Some say that now that the trial of Zimmerman has started we should wait and see what happens...

An activist don’t move like that, OK? An activist gonna get busy, that’s all there is to it. If you don’t stand up, if you see something you don’t like, then you gonna stand up for it, that’s what an activist do.... That’s what we do, if you’re a real activist. That means you’re activated for justice. That means you’re activated to fight.

What about those who say wait and see...

That’s because they’re in denial about this racist criminal justice system.

Speak to them.

What I would say is wake up! That’s all I can say. At this point, what I would say is wake up. There’s too much history. Wake the hell up.... Either you want something to change or you want it to stay the same. That’s the time we’re in. There’s no middle right now. Either you’re with it or you’re not. So there’s a time for everything. There’s a time to lay back and do nothing. There’s a time to do something. There’s no middle ground no more. We’re out of that time. We really are. But we don’t see. But we will feel the effects of not doing nothing. We are feeling the effects of not doing nothing. So all I can say is wake the hell up. Everything is out there, it’s on the news, you see it every day, you see it in your community, it’s in your family, you live it. OK? Because it’s there. But people choose not to deal with things. And if you want to live a surface thing and not deal with reality, then you’re going to get the consequences of not dealing with reality. And reality will slap you in the face, OK?

“We Don’t Feel Safe”

§

> [Exercise brief]
Use the interview passage to answer these questions.
1. Whose trial is said to have started?
2. According to the reply about those who say wait and see, what are they in denial about?
3. What does the speaker say reality will do to you?

> [Provided data]
§

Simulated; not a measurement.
{"property": "how strain changes a point defect's energies", "host": "β-Si3N4", "formula": "Si3N4", "defect": "C on a site of N paired with P on a site of Si", "symbol": "C_N–P_Si", "method": "Plane-wave PAW DFT, in a supercell of 168 sites with one k-point away from Γ, Gaussian smearing of 0.01 eV and no symmetry, at 0 K and without vibrations, dispersion or spin–orbit coupling. Each charge starts from its own lowest site, structure and spin, which a search of many sites, rebonded shapes and random moves had found in r²SCAN and HSE06, without strain and with an older build. HSE06 relaxed the atoms to 0.005 eV/Å without strain, and to 0.01 at each strain of the series. DD-r²SCAN and r²SCAN each moved the atoms again, without strain. Each method has its own lattice and elastic constants, and its cutoff's middle is 510 eV in HSE06, 570 eV in DD-r²SCAN and 570 eV in r²SCAN. DD-r²SCAN is a dielectric-dependent global hybrid on r²SCAN, whose 24.8% of exact exchange is the inverse of r²SCAN's optical permittivity. Each relaxed cell was searched for lower electronic states, with an open shell's net spin held. A strained one starts from the unstrained structure and magnetic order, so another form may come lower under strain. Dipoles come from the stress less the perfect supercell's, averaged over the defect's own symmetry. Charged formation energies have Kumagai and Oba's correction, with r²SCAN's static permittivity and its slope in the strain. Their dipoles take the band edge's own slope, in place of the program's estimated offset.", "known_error": "Against measurements, and as a share of their mean size, HSE06 missed the volumes of 12 dopants in Si, Ge, GaAs and diamond by 20% on average, the pressure shifts of 16 levels in Si, Ge, GaAs and InP by 19%, and the traceless dipoles of 6 defects in Si and diamond by 26%, with every clear sign right. Most of those levels' shifts are largely the band's own. No other host was checked, and so no oxide or nitride.", "definitions": "Strain and stress are positive in tension. The conventional cell's a lies along x and its b in the plane of x and y, and tensors are listed as xx, yy, zz, yz, xz and xy. The elastic dipole is minus the formation energy's slope in the strain, with the atoms' chemical potentials fixed. The relaxation volume is that energy's slope in the pressure, where 1 Å³ is 6.24 meV/GPa. It's the crystal's change of volume at a fixed number of sites. A charged defect's values depend on where its electrons go, and have the Fermi level tied to the valence band's top unless they name the conduction band. Where a strain splits either edge, dipoles and slopes take its mean, while the series takes the highest valence state and the lowest conduction one. Under biaxial strain the crystal is a film on the named plane with a free face, and under uniaxial stress a bar along the named direction with free sides, both by linear elasticity. Slopes are for the printed orientation under each equivalent plane or direction. The series takes at each sign the one that lowers the energy most, as if the defect could turn. Each charge is oriented and turned by itself, so the difference of two charges' printed slopes needn't be a level's. The values hold only for the printed form and its copies under the host's symmetry. Any form on an unlike site or along an unlike bond wasn't strained, though it can lie close in energy and have slopes of the other sign.", "notes": ["At the charge -2: In the search this pair lay above its separated parts at every Fermi level, so it isn't bound, and would last only while they can't move.", "By the search it can also take the charge -4 and +2, at which it wasn't strained.", "All the methods share a supercell and k-point that needn't have the host's symmetry. Where an unpaired electron has nearly equal orbitals to choose from, that can pick one or turn the dipole."], "host_crystal": {"space_group": "P6_3/m", "a_b_c_Å": {"HSE06": [7.598, 7.598, 2.903], "DD-r²SCAN": [7.566, 7.566, 2.892], "r²SCAN": [7.605, 7.605, 2.906]}, "volume_per_atom_Å3": {"HSE06": 10.36, "DD-r²SCAN": 10.24, "r²SCAN": 10.4}, "bulk_modulus_GPa": {"HSE06": 257, "DD-r²SCAN": 269, "r²SCAN": 254}, "elastic_constants_in_HSE06_GPa": {"C11": 439, "C12": 199, "C13": 116, "C33": 571, "C44": 109, "C66": 120}, "band_gap_eV": {"HSE06": 5.78, "DD-r²SCAN": 7.01, "r²SCAN": 4.99}, "gap_under_pressure_meV_per_GPa": {"HSE06": 13.8, "DD-r²SCAN": 14.1, "r²SCAN": 14.4}, "dipole_to_add_per_unit_charge_for_the_conduction_band_in_HSE06_eV": [-4.3, -4.3, 21.1, 0.0, 0.0, 0.0]}, "states": [{"charge": 1, "net_spin_μB": 1, "structure_in_HSE06": {"point_group_within_0.04_Å": "m", "in_words": "One P has 3 N at 1.66 Å and 1 C at 1.74 Å, and lies on a site of Si, which in the perfect crystal has 4 neighbours at a mean 1.73 Å. One C has 1 P at 1.74 Å and 2 Si at 1.84 to 1.85 Å, and lies on a site of N, which in the perfect crystal has 3 neighbours at a mean 1.73 Å. The largest moments, in μB, are 0.55 on C.", "nearest_atoms_Å": ["P 0.80 0.35 0.00", "C -0.80 -0.35 0.00", "N 0.62 2.00 0.00", "N 1.59 -0.10 -1.38", "N 1.59 -0.10 1.38", "Si -1.04 -2.18 0.00", "Si -2.30 0.72 0.00"]}, "Bader_charges_and_volumes_in_HSE06": "P +3.45 e and 3.9 Å³; C -2.15 e and 14.8 Å³; the perfect host's N -2.39 e and 15.7 Å³; the perfect host's Si +3.19 e and 3.2 Å³", "elastic_dipole_eV": {"HSE06": [4.2, 5.3, -6.2, 0.0, 0.0, 0.9], "DD-r²SCAN": [4.4, 5.5, -6.1, 0.0, 0.0, 1.0], "r²SCAN": [4.2, 5.3, -6.0, 0.0, 0.0, 0.9]}, "relaxation_volume_Å3": {"HSE06": 0.9, "DD-r²SCAN": 0.9, "r²SCAN": 0.9}, "relaxation_volume_with_the_Fermi_level_at_the_conduction_band_Å3": {"HSE06": 3.1, "DD-r²SCAN": 3.2, "r²SCAN": 3.2}, "slopes_of_the_formation_energy": {"meV_per_%_of_biaxial_strain": {"(0 0 1)": {"HSE06": -120, "DD-r²SCAN": -123, "r²SCAN": -119}}, "meV_per_%_of_strain_under_uniaxial_stress": {"[1 0 0], [0 1 0]": {"HSE06": -27, "DD-r²SCAN": -27, "r²SCAN": -27}, "[1 1 0]": {"HSE06": -50, "DD-r²SCAN": -51, "r²SCAN": -49}}}}, {"charge": 0, "net_spin_μB": 0, "structure_in_HSE06": {"point_group_within_0.1_Å": "1", "in_words": "One P has 1 C at 1.66 Å and 3 N at 1.68 to 1.69 Å, and lies on a site of Si, which in the perfect crystal has 4 neighbours at a mean 1.73 Å. One C has 1 P at 1.66 Å and 2 Si at 1.77 to 1.78 Å, and lies on a site of N, which in the perfect crystal has 3 neighbours at a mean 1.73 Å.", "nearest_atoms_Å": ["P -0.01 0.46 -0.69", "C 0.01 -0.46 0.69", "N -1.34 1.49 -0.74", "N 0.04 -0.43 -2.11", "N 1.32 1.51 -0.72", "Si 0.20 -2.23 0.74", "Si -0.02 0.48 2.20"]}, "Bader_charges_and_volumes_in_HSE06": "P +3.43 e and 4.0 Å³; C -2.74 e and 18.0 Å³", "elastic_dipole_eV": {"HSE06": [-3.5, 2.6, 0.9, -0.3, 0.0, 0.2], "DD-r²SCAN": [-3.6, 2.9, 1.0, -0.3, 0.0, 0.3], "r²SCAN": [-3.3, 2.9, 1.1, -0.3, 0.0, 0.3]}, "relaxation_volume_Å3": {"HSE06": 0.0, "DD-r²SCAN": 0.0, "r²SCAN": 0.1}, "slopes_of_the_formation_energy": {"meV_per_%_of_biaxial_strain": {"(0 0 1)": {"HSE06": 13, "DD-r²SCAN": 12, "r²SCAN": 9}}, "meV_per_%_of_strain_under_uniaxial_stress": {"[1 0 0]": {"HSE06": 47, "DD-r²SCAN": 50, "r²SCAN": 47}, "[1 1 0]": {"HSE06": -21, "DD-r²SCAN": -23, "r²SCAN": -23}, "[0 1 0]": {"HSE06": -15, "DD-r²SCAN": -16, "r²SCAN": -16}}}}, {"charge": -2, "net_spin_μB": 0, "structure_in_HSE06": {"point_group_within_0.1_Å": "1", "in_words": "One P lies between the sites, with 1 C at 1.73 Å and 2 N at 1.75 to 1.83 Å. One C has 1 P at 1.73 Å and 2 Si at 1.75 to 1.76 Å, and lies 0.24 Å from a site of N, which in the perfect crystal has 3 neighbours at a mean 1.73 Å. A site of Si, which in the perfect crystal has 4 neighbours at a mean 1.73 Å, is empty, with 1 C at 1.71 Å and 3 N at 1.79 to 1.84 Å from its middle.", "nearest_atoms_Å": ["P 0.74 -0.10 0.46", "C -0.25 -0.45 -0.92", "N 0.94 1.63 0.47", "Si -0.47 0.55 -2.35", "Si -0.29 -2.20 -1.00", "N -0.31 -0.47 1.92", "N -1.96 1.66 0.47"]}, "Bader_charges_and_volumes_in_HSE06": "P +1.89 e and 12.5 Å³; C -2.68 e and 17.9 Å³", "elastic_dipole_eV": {"HSE06": [5.0, 17.6, 4.5, -0.8, 0.2, 0.0], "DD-r²SCAN": [5.0, 18.6, 4.4, -0.8, 0.2, 0.2], "r²SCAN": [5.3, 18.4, 4.6, -0.9, 0.1, 0.1]}, "relaxation_volume_Å3": {"HSE06": 5.7, "DD-r²SCAN": 5.7, "r²SCAN": 6.0}, "relaxation_volume_with_the_Fermi_level_at_the_conduction_band_Å3": {"HSE06": 1.3, "DD-r²SCAN": 1.2, "r²SCAN": 1.4}, "slopes_of_the_formation_energy": {"meV_per_%_of_biaxial_strain": {"(0 0 1)": {"HSE06": -208, "DD-r²SCAN": -219, "r²SCAN": -218}}, "meV_per_%_of_strain_under_uniaxial_stress": {"[1 0 0]": {"HSE06": 29, "DD-r²SCAN": 34, "r²SCAN": 30}, "[1 1 0], [0 1 0]": {"HSE06": -105, "DD-r²SCAN": -112, "r²SCAN": -110}}}}], "levels": [{"transition": "(+1/0)", "notes": ["These charges' lowest forms are different centres, on unlike sites, along unlike axes or with their parts exchanged. So this level and its shifts hold only if the defect can move from one to the other."], "above_the_valence_band_eV": {"HSE06": 1.01, "DD-r²SCAN": 1.62, "r²SCAN": 0.49}, "growth_of_its_distance_from_the_valence_band_meV_per_GPa": {"HSE06": -5, "DD-r²SCAN": -6, "r²SCAN": -5}, "growth_of_its_distance_from_the_conduction_band_meV_per_GPa": {"HSE06": 19, "DD-r²SCAN": 20, "r²SCAN": 19}}, {"transition": "(0/-2)", "above_the_valence_band_eV": {"HSE06": 4.81, "DD-r²SCAN": 5.44, "r²SCAN": 4.1}, "growth_of_its_distance_from_the_valence_band_meV_per_GPa": {"HSE06": 18, "DD-r²SCAN": 18, "r²SCAN": 19}, "growth_of_its_distance_from_the_conduction_band_meV_per_GPa": {"HSE06": -4, "DD-r²SCAN": -4, "r²SCAN": -4}}], "agreement_of_the_methods": "Each of the defect's volumes and slopes has 3 methods. Of the 18 that aren't close to zero, they agree on every sign, and their range is a median 6% of the largest size. They agree on the order of the charges' volumes.", "series_in_HSE06": {"hydrostatic_pressure": {"volume_change_%": [-1.5, 0.0, 1.5], "pressure_GPa": [3.96, 0.0, -3.74], "band_gap_eV": [5.837, 5.784, 5.731], "charge_+1": {"change_in_formation_energy_meV": [20, 0, -21], "the_same_at_the_conduction_band_meV": [74, 0, -74], "mean_distance_from_P_to_its_3_nearest_N_Å": [1.65, 1.657, 1.663], "mean_distance_from_C_to_its_1_nearest_P_Å": [1.733, 1.742, 1.751]}, "charge_0": {"change_in_formation_energy_meV": [-1, 0, 0], "mean_distance_from_P_to_its_1_nearest_C_Å": [1.653, 1.66, 1.667], "mean_distance_from_C_to_its_1_nearest_P_Å": [1.653, 1.66, 1.667]}, "charge_-2": {"change_in_formation_energy_meV": [132, 0, -144], "mean_distance_from_P_to_its_1_nearest_C_Å": [1.729, 1.734, 1.74], "mean_distance_from_C_to_its_1_nearest_P_Å": [1.729, 1.734, 1.74]}, "(+1/0)_between_different_centres_above_the_valence_band_eV": [0.994, 1.015, 1.036], "(0/-2)_above_the_valence_band_eV": [4.872, 4.805, 4.733]}, "biaxial_strain_on_(0 0 1)": {"strain_%": [-2.0, -1.0, 0.0, 1.0, 2.0], "stress_GPa": [-12.24, -6.02, 0.0, 5.8, 11.34], "volume_change_per_unit_strain": 1.59, "band_gap_eV": [5.433, 5.61, 5.784, 5.918, 5.763], "rise_of_the_valence_top_beyond_its_mean_slope_meV": [2, 1, 0, 1, 4], "charge_+1": {"change_in_formation_energy_meV": [235, 120, 0, -123, -247], "the_same_at_the_conduction_band_meV": [-116, -54, 0, 11, -268], "mean_distance_from_P_to_its_3_nearest_N_Å": [1.644, 1.651, 1.657, 1.663, 1.669], "mean_distance_from_C_to_its_1_nearest_P_Å": [1.716, 1.729, 1.742, 1.756, 1.769]}, "charge_0": {"change_in_formation_energy_meV": [-29, -14, 0, 12, 23], "mean_distance_from_P_to_its_1_nearest_C_Å": [1.652, 1.656, 1.66, 1.664, 1.668], "mean_distance_from_C_to_its_1_nearest_P_Å": [1.652, 1.656, 1.66, 1.664, 1.668]}, "charge_-2": {"change_in_formation_energy_meV": [352, 192, 0, -223, -480], "mean_distance_from_P_to_its_1_nearest_C_Å": [1.725, 1.73, 1.734, 1.739, 1.743], "mean_distance_from_C_to_its_1_nearest_P_Å": [1.725, 1.73, 1.734, 1.739, 1.743]}, "(+1/0)_between_different_centres_above_the_valence_band_eV": [0.751, 0.882, 1.015, 1.15, 1.285], "(0/-2)_above_the_valence_band_eV": [4.996, 4.908, 4.805, 4.688, 4.554]}, "uniaxial_stress_along_[1 0 0]_unless_another_is_named": {"strain_%": [-1.0, 0.0, 1.0], "stress_GPa": [-3.38, 0.0, 3.43], "volume_change_per_unit_strain": 0.46, "band_gap_eV": [5.732, 5.784, 5.831], "charge_+1": {"direction": ["[1 0 0]", null, "[1 1 0]"], "change_in_formation_energy_meV": [28, 0, -48], "the_same_at_the_conduction_band_meV": [-24, 0, -1], "mean_distance_from_P_to_its_3_nearest_N_Å": [1.655, 1.657, 1.657], "mean_distance_from_C_to_its_1_nearest_P_Å": [1.736, 1.742, 1.747]}, "charge_0": {"direction": ["[1 0 0]", null, "[1 1 0]"], "change_in_formation_energy_meV": [-47, 0, -21], "mean_distance_from_P_to_its_1_nearest_C_Å": [1.662, 1.66, 1.663], "mean_distance_from_C_to_its_1_nearest_P_Å": [1.662, 1.66, 1.663]}, "charge_-2": {"direction": ["[1 0 0]", null, "[0 1 0]"], "change_in_formation_energy_meV": [-37, 0, -114], "mean_distance_from_P_to_its_1_nearest_C_Å": [1.735, 1.734, 1.735], "mean_distance_from_C_to_its_1_nearest_P_Å": [1.735, 1.734, 1.735]}, "(+1/0)_between_different_centres_above_the_valence_band_eV": [0.94, 1.015, 1.042], "(0/-2)_above_the_valence_band_eV": [4.81, 4.805, 4.759]}}, "run_times": ["HSE06 relaxation and search for lower states of the perfect supercell, in the DFT code (168 atoms): 25 s on one H200.", "HSE06 relaxation and search for lower states, in the DFT code, 3 runs (168 atoms): 24 to 36 s each on one H100.", "HSE06 relaxations and searches for lower states under strain of the perfect supercell, in the DFT code, 4 runs (168 atoms): 36 to 72 s each on one H200.", "HSE06 relaxations and searches for lower states under strain of the perfect supercell, in the DFT code (168 atoms): 38 s on one H100.", "HSE06 relaxations and searches for lower states under strain, in the DFT code, 3 runs (168 atoms): 151 to 161 s each on one H100.", "DD-r²SCAN relaxation and search for lower states of the perfect supercell, in the DFT code (168 atoms): 33 s on one H100.", "DD-r²SCAN relaxation and search for lower states, in the DFT code, 3 runs (168 atoms): 35 to 38 s each on one H100.", "r²SCAN relaxation and search for lower states of the perfect supercell, in the DFT code (168 atoms): 95 s on 8 vCPUs (AMD EPYC).", "r²SCAN relaxation and search for lower states, in the DFT code, 3 runs (168 atoms): 156 to 490 s each on 8 vCPUs (AMD EPYC, Intel Xeon)."]}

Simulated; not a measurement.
{"reaction": "RuHF5 → RuF4 + HF", "what": "Reductive elimination of H–F from pentafluorohydridoruthenium, in the gas", "about": "Each species is calculated as one uncharged molecule in vacuum, in its lowest form found, whatever its form in a real solid, liquid or vapour. Molecules are chosen to fill series, and some have never been made.", "series": ["Reductive elimination of H–F from MHF5, in the gas"], "method": {"program": "The DFT code, in Gaussian basis sets, with all electrons and scalar relativity (X2C).", "structures": "Shapes, conformers and spins were searched with the learned potential OrbMol-v2. The lowest few of each spin were then relaxed in PBE0-D3(BJ), which also gave the harmonic vibrations. That used x2c-TZVPPall on C and H, and the energies' basis on other atoms.", "energies": "Single points on those structures, each with a search for lower electronic states, in x2c-TZVPPall (quadruple zeta from K on) with added diffuse functions, and with no counterpoise correction. Open shells are unrestricted, and so is a singlet where that lowers it. Each species has the spin that is lowest in ωB97M-V, which is the main method. ωB97M(2) is a double hybrid. Its second-order term can fail badly for a partly filled d shell, above all in the first row.", "CCSD(T)": "On restricted Hartree–Fock orbitals, in x2c-TZVPPall, plus MP2's change on going to x2c-QZVPPall with added diffuse functions. Hf to Hg instead have cc-pwCVTZ-PP and cc-pwCVQZ-PP, with core potentials. The valence is correlated, with any shells just under it, and the rest is frozen. It isn't extrapolated to a complete basis.", "thermal_terms": "An ideal gas at 1 bar, of rigid rotors with PBE0-D3(BJ)'s unscaled harmonic vibrations. The entropy of modes under about 100 cm⁻¹ is damped by Grimme's formula. Only one conformer counts, so entropies and free energies of floppy molecules are rough. All the methods share these terms, and the spin–orbit shift.", "charges_and_bond_orders": "Intrinsic charges and spin populations come from the DFT code's own form of intrinsic atomic orbitals, and bond orders are Wiberg–Mayer indices in similar orbitals.", "spin_orbit_coupling": "Its shift is that of self-consistent two-component PBE0, in a triple-zeta basis with spin–orbit core potentials on heavy atoms. A light degenerate radical has its first-order lowering instead, and a free F, Cl or Br atom has its hydride's shift plus that lowering (an atom's from the DFT code's built-in PBE atom)."}, "check_against_measurements": "This reaction counts as unchecked, as the check had too few cases like it. On 16 measured enthalpies of reductive elimination (of H2, CH4, SiH4 or a halogen, mostly from groups 13 and 14), ωB97M-V is off by a mean of 11 kJ/mol (3.7%), and passes the marks that were set beforehand.", "check_of_the_search": "Of 139 random reactions that were searched again, with 2.5 times the effort and other random starts, 0 of 263 species and 2 of 32 saddles came out over 4 kJ/mol lower. The largest fall in a barrier was 41 kJ/mol (13%). The reaction enthalpies moved by a mean of 0.1 kJ/mol (0.04%). That leaves out 1 whose repeat hadn't ended.", "doubts": ["Some of these results are doubtful; see the notes after them."], "products_less_reactants": {"enthalpy_at_298_K_kJ_per_mol": {"ωB97M-V": -240.1, "PBE0-D3(BJ)": -227.9, "r²SCAN-D4": -161.6, "ωB97M(2)": -216.5, "CCSD(T)": -241.3}, "agreement": "The 5 values agree on its sign. They span 80 kJ/mol, or 33% of ωB97M-V's.", "its_parts_kJ_per_mol": {"ωB97M-V electronic energy": -241.2, "spin–orbit shift": -0.7, "PBE0-D3(BJ) zero-point energy": -3.5, "heating to 298 K": 5.3}, "PBE0-D3(BJ)_entropy_at_298_K_J_per_mol_K": 138, "ωB97M-V_Gibbs_energy_at_1_bar_kJ_per_mol": {"298 K": -281, "500 K": -309, "700 K": -336}, "D3(BJ)_dispersion's_part_of_PBE0's_value_kJ_per_mol": 3.0}, "barrier": {"path": "One step, in the reactant's spin, in which a hydrogen moves from the centre to the ligand, which leaves. No other mechanism was searched, and one may be faster. No saddle in the product's spin was searched, nor the crossing to it, so the real rate may be higher or lower by powers of ten.", "no_result": "In 48 tries the learned potential OrbMol-v2 found no saddle point that joins these reactants and products. That doesn't show that there is none."}, "species": [{"species": "RuHF5", "name": "pentafluorohydridoruthenium", "formula": "HF5Ru", "spin": "triplet", "⟨S²⟩_in_ωB97M-V": 2.018, "spins_tried": ["singlet", "triplet"], "electronic_energies_of_other_low_spins_over_this_one_kJ_per_mol": {"broken-symmetry singlet (a mixture of spins, with ⟨S²⟩ = 0.91 in ωB97M-V)": {"ωB97M-V": 28.4, "PBE0-D3(BJ)": 29.6, "r²SCAN-D4": 30.6, "ωB97M(2)": 25.9}}, "starts_relaxed": {"by the learned potential": 34, "by DFT, until clearly higher": 10}, "in_PBE0-D3(BJ)": {"bonds_to_the_centre": [{"ligand": "H", "count": 1, "distances_Å": {"Ru–H": 1.56}, "bond_order": 0.72, "relaxed_force_constant_N_per_m": 258, "ligand's_intrinsic_charge_e": 0.15}, {"ligand": "F", "count": 3, "distances_Å": {"Ru–F": 1.821}, "bond_order": 0.71, "relaxed_force_constant_N_per_m": 422, "ligand's_intrinsic_charge_e": -0.4}, {"ligand": "F", "count": 1, "distances_Å": {"Ru–F": 1.859}, "bond_order": 0.72, "relaxed_force_constant_N_per_m": 311, "ligand's_intrinsic_charge_e": -0.41}, {"ligand": "F", "count": 1, "distances_Å": {"Ru–F": 1.844}, "bond_order": 0.69, "relaxed_force_constant_N_per_m": 372, "ligand's_intrinsic_charge_e": -0.45}], "angles_degrees": {"F–Ru–F": [80, 84, 85, 87, 97, 102, 136, 144, 171], "F–Ru–H": [67, 78, 82, 106, 138]}, "centre's_charge_e": {"intrinsic": 1.97, "Bader": 2.31}, "centre's_intrinsic_spin_population": 1.53, "dipole_moment_D": 1.34, "highest_filled_level_eV": -10.49, "orbital_gap_eV": 4.12, "zero_point_energy_kJ_per_mol": 50.9, "entropy_at_298_K_J_per_mol_K": 375, "strongest_harmonic_infrared_bands_[cm⁻¹,km/mol]": [[696, 27], [727, 215], [745, 160], [885, 106], [2158, 42]], "atoms_Å": "Ru 0.000 0.000 0.000; H -0.755 -0.368 1.314; F 0.364 -0.770 -1.609; F 0.307 -1.755 0.531; F 1.725 0.351 0.486; F -1.755 -0.080 -0.560; F -0.350 1.681 0.587"}}, {"species": "RuF4", "name": "ruthenium tetrafluoride", "formula": "F4Ru", "spin": "quintet", "⟨S²⟩_in_ωB97M-V": 6.011, "spins_tried": ["singlet", "triplet", "quintet"], "electronic_energies_of_other_low_spins_over_this_one_kJ_per_mol": {"triplet": {"ωB97M-V": 44.4, "PBE0-D3(BJ)": 62.2, "r²SCAN-D4": 68.3, "ωB97M(2)": 46.6}, "singlet": {"ωB97M-V": 39.6, "PBE0-D3(BJ)": 74.9, "r²SCAN-D4": 96.7, "ωB97M(2)": 38.8}}, "starts_relaxed": {"by the learned potential": 54, "by DFT, until clearly higher": 16}, "in_PBE0-D3(BJ)": {"bonds_to_the_centre": [{"ligand": "F", "count": 4, "distances_Å": {"Ru–F": 1.836}, "bond_order": 0.72, "relaxed_force_constant_N_per_m": 455, "ligand's_intrinsic_charge_e": -0.49}], "angles_degrees": {"F–Ru–F": [90, 171]}, "centre's_charge_e": {"intrinsic": 1.95, "Bader": 2.22}, "centre's_intrinsic_spin_population": 3.18, "dipole_moment_D": 0.0, "highest_filled_level_eV": -10.08, "orbital_gap_eV": 3.99, "zero_point_energy_kJ_per_mol": 22.6, "entropy_at_298_K_J_per_mol_K": 339, "strongest_harmonic_infrared_bands_[cm⁻¹,km/mol]": [[180, 36], [250, 16], [632, 3], [727, 530]], "atoms_Å": "Ru 0.000 0.000 0.000; F -1.277 0.971 -0.893; F -0.269 1.010 1.509; F 1.470 -0.783 0.772; F 0.077 -1.198 -1.389"}}, {"species": "HF", "name": "hydrogen fluoride", "formula": "HF", "smiles": "F", "spin": "singlet"}], "notes_on_the_results": {"doubts": ["By the learned potential, RuHF5 has a rearranged form, with 1 F–H bond formed and 1 Ru–H bond broken, that is about 272 kJ/mol lower. The values are for the intact form."]}, "run_times": ["search over shapes, conformers and spins, with the learned potential OrbMol-v2, 3 runs (2 to 7 atoms): 10 to 39 s each on 4 vCPUs (AMD EPYC, Intel Xeon).", "PBE0-D3(BJ) relaxations and vibrations, in the DFT code, 3 runs (2 to 7 atoms): 4 to 2,376 s each on 4 vCPUs (AMD EPYC).", "single points in four functionals, with PBE0's charges and bond orders, in the DFT code, 6 runs (2 to 7 atoms): 9 to 209 s each on 4 vCPUs (AMD EPYC).", "PBE0 single points without and with spin–orbit coupling, in the DFT code, 3 runs (2 to 7 atoms): 3 to 42 s each on 4 vCPUs (AMD EPYC).", "CCSD(T) in a triple-zeta basis, and MP2 in a quadruple-zeta one, in the DFT code, 2 runs (5 to 7 atoms): 135 to 788 s each on 8 vCPUs (AMD EPYC).", "CCSD(T) in a triple-zeta basis, and MP2 in a quadruple-zeta one, in the DFT code (2 atoms): 3 s on 4 vCPUs (AMD EPYC).", "search for the saddle point, with the learned potential OrbMol-v2 (7 atoms): 161 s on 4 vCPUs (AMD EPYC)."]}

§

> [Your response]
1. Zimmerman's.
2. This racist criminal justice system.
3. Slap you in the face.